Specification for calibration block No.2, ISO 7963 (4) was issued in 1985 what was 13 years after issue of specification for calibration block No.1, ISO 2400 (3). Anyhow, requirements given by ISO 7963 (and identical EN 27963) are not so comprehensive as those given by ISO 2400 (and identical EN 12223). There are also several articles in ISO 7963 which are spurious and ambiguous from the technical point of view, here quoted: "block is very much smaller" ; "geometry is much simpler" ; "Ra is not very different from Rz " ; "fine structure" ; "good homogeneity".
Here is the comparison of requirements for two main characteristics of calibration blocks:
Both standards for calibration blocks V1 and V2 refers to ISO 468 (5), an International standard which specifies surface roughness parameters, but for block V2 in ISO 7963 there is a serious mistake when put in writing that "Ra is not very different from Rz". Beside that, specified surface roughness of the calibration block V2 is not declared clearly and undoubtedly. Only values for surface quality are given on the Figures in ISO 7963, without precise specification which parameter of surface roughness it should be. Contrary, in ISO 2400 (EN 12223) it is clearly stated that the faces and edges shall be machined to an Ra value not greater than 0,8mm.
To ensure between V1 and V2 regular microstructure which mostly impacts amplitude responses, both standards indicate detailed procedure of the heat treatment of the block. While we have faced enough subjects to discuss, which are related to dimensional, surface and velocity requirements, this paper will not pay attention on the variations of amplitude responses and transfer loses. This topic will stay on for future investigations and measurements.

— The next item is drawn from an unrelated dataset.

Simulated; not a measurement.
{"formula": "EuThGe2O7", "space_group": "C2", "property": "magnetic ground state among collinear orders", "method": {"name": "r²SCAN", "program": "dft", "known_error": "On compounds whose moments are Eu's in our tests, it told rightly whether a magnet has a net moment or is an antiferromagnet in 40 of 65, gave a net moment to 25 of the 51 antiferromagnets, and gave moments to all 6 that have no magnetic order. Its competing phases and elements may have used any of our builds. Put on one zero, their energies agreed within 0.13 meV per atom in nine of ten, but about one magnetic run in fifty ended in another state."}, "notes": ["The moments are spins alone, and a site's is that within a sphere whose radius is about 0.4 of its atom's shortest bond.", "The values with spin–orbit coupling rest on a further run, with no atom moved and the spins started along c. All the others leave it out.", "The polarisation is averaged over about 0.1 eV.", "r²SCAN can make the volume of a compound of divalent Eu 5% too small.", "r²SCAN can choose the wrong magnetic order in a metal."], "caution": "Some of these results are doubtful; see the notes after them.", "structure": {"cell": {"a": 7.397, "b": 9.492, "c": 4.991, "beta": 101.17}, "sites": [["Eu", "2a", 0, 0, 0], ["Th", "2a", 0, 0.6032, 0], ["Ge", "4c", 0.216, 0.2865, 0.4208], ["O", "2b", 0, 0.2377, 0.5], ["O", "4c", 0.1228, 0.7925, 0.2743], ["O", "4c", 0.2085, 0.4417, 0.2307], ["O", "4c", 0.238, 0.6415, 0.7737]], "relaxed_in": "r²SCAN", "starting_structure": "a calculated one from the Alexandria database"}, "values": {"magnetic_order": "ferromagnetic", "kind_of_order_is_decided_in_this_method": false, "net_moment_μB_per_formula_unit": 6.98, "magnetisation_T": 0.47, "site_moments_μB": {"Eu": 6.7}, "spin_polarisation_at_fermi_level_percent": 85, "with_spin_orbit": {"sizes_of_spin_moments_μB": {"Eu": 6.66}, "net_spin_moment_μB_per_formula_unit": 6.96}, "without_it_on_the_same_k_points": {"sizes_of_spin_moments_μB": {"Eu": 6.7}, "net_spin_moment_μB_per_formula_unit": 6.99}, "list_of_orders": [{"order": "parallel spins", "energy_meV_per_magnetic_atom": 0}, {"order": "spins opposed in none of the Eu–Eu pairs at 4.99 Å and half at 6.02 Å", "energy_meV_per_magnetic_atom": 0.6}, {"order": "spins opposed in all of the Eu–Eu pairs at 4.99 Å and half at 6.02 Å", "energy_meV_per_magnetic_atom": 0.8}, {"order": "spins opposed in all of the Eu–Eu pairs at 4.99 Å and none at 6.02 Å", "energy_meV_per_magnetic_atom": 0.8}]}, "ground_state": {"method": "r²SCAN", "program": "dft", "energy_above_hull_meV_per_atom": 64}, "notes_on_the_results": {"notes": ["By their coarse meshes of k-points, the list's energies can be several meV off.", "Going by its formulas, the lowest mixture of competing phases holds more trivalent Eu than the crystal does. r²SCAN binds that ion too weakly, and so puts the crystal too low against that mixture.", "The magnetic order is undecided, since the lowest states are too close to rank with confidence. One of them has opposed spins and no net moment, and the values are for another.", "This is the lowest state found from six collinear starts. The list's distances and energies, per Eu, are from rougher runs with fewer k-points, on the structure relaxed from parallel spins. With the full k-points, and relaxed only where that promised a gain, the best other state lies 0.4 meV per Eu higher. The list leaves out further states, from +0.9 up.", "It isn't a half-metal: the minority spin has a gap of 4.63 eV, but the Fermi level lies 0.22 eV above it. r²SCAN puts europium's filled 4f states too high, which often closes a gap, and then makes its magnetic order and spin polarisation unreliable. In that functional the crystal's electrons nearly fill whole bands, so the real one may well be a semiconductor.", "Spin–orbit coupling takes the ground state's density of states at the Fermi level from 0.13 to 0.00 per eV per atom."]}}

ISO 2400 (EN 12223) in Annexes precisely describes procedures for attenuation and velocity measurements. There is no doubt about set up for both measurements, even accuracy for velocity measurement is called for: 0,1 %, what means uncertainty of ± 3 m/s for transverse and ± 6 m/s for compressional waves. This imposes tolerances, in other words uncertainty for dimensional and time of flight (TOF) measurements:
Attenuation coefficient for transverse waves shall not exceed 0,05 dB/mm @ 4 MHz. All measurements of acoustical parameters were carried out according to the given requirements.
Surface roughness and topography were measured with stylus instrument Perthometer S8P. Dimensions were measured by means of CMM. For TOF measurements digital oscilloscope was used with sampling rate 100 MSamples/second.
Despite clear and comprehensive instructions how to measure this parameters, we have encountered one irrationality. As it is stated in ISO 2400 (EN 12223), at the areas where velocity is going to be measured the variations in thickness over the area of the probe shoe (contact region) must not be greater than 0,01 mm. To get satisfactory TOF measurements it is quite clear that variation in thickness over the probe contact area has to be uniform and therefore limited to a certain value. But this requirement could be interpreted also in another way: just to avoid causing systematic error in TOF measurements, the maximum gap in contact region between probe and object has to be limited. Therefore, the maximum variation of 0,01 mm in surface topography is allowed at the contact region. Contact region is probe shoe area that is 10 mm to 15 mm in diameter as given in standard.
To get an impression about real situation in everyday use of calibration blocks V1 and V2, we have taken 3 of each from industry, from different companies.
Calculated values for velocities of transverse and compressional waves are within required tolerances. First step was to perform check of the variations in thickness over the probe shoe area where the TOF measurements were taken. In general results of this check were not greater than 0,01 mm, what matches the requirement given by standard, but the analysis of surface topography has shown that certain areas exist where this requirement is not fulfilled.
Figures 1 and 2 present topography of calibration block V2 marked #2. Analysing distribution of lines, one can indicate areas not greater than 15, or even 10 mm in diameter (like area indicated with circle on the Figure 1), where shape (relief) differences in topography approach even 0,016 mm.
|Fig 1: Topography of calibration block No.2.|
|Fig 2: Isometric topography of calibration block No.2, #2|
Same result was found on two of three calibration blocks V1. Block #4 has variations up to 0,02 mm while probe is put on block thickness 25 mm, and block #6 has variations up to 0,03 mm while probe is on thickness 100 mm. Surface topographies of calibration block V1 #6 are shown on figures 3 and 4.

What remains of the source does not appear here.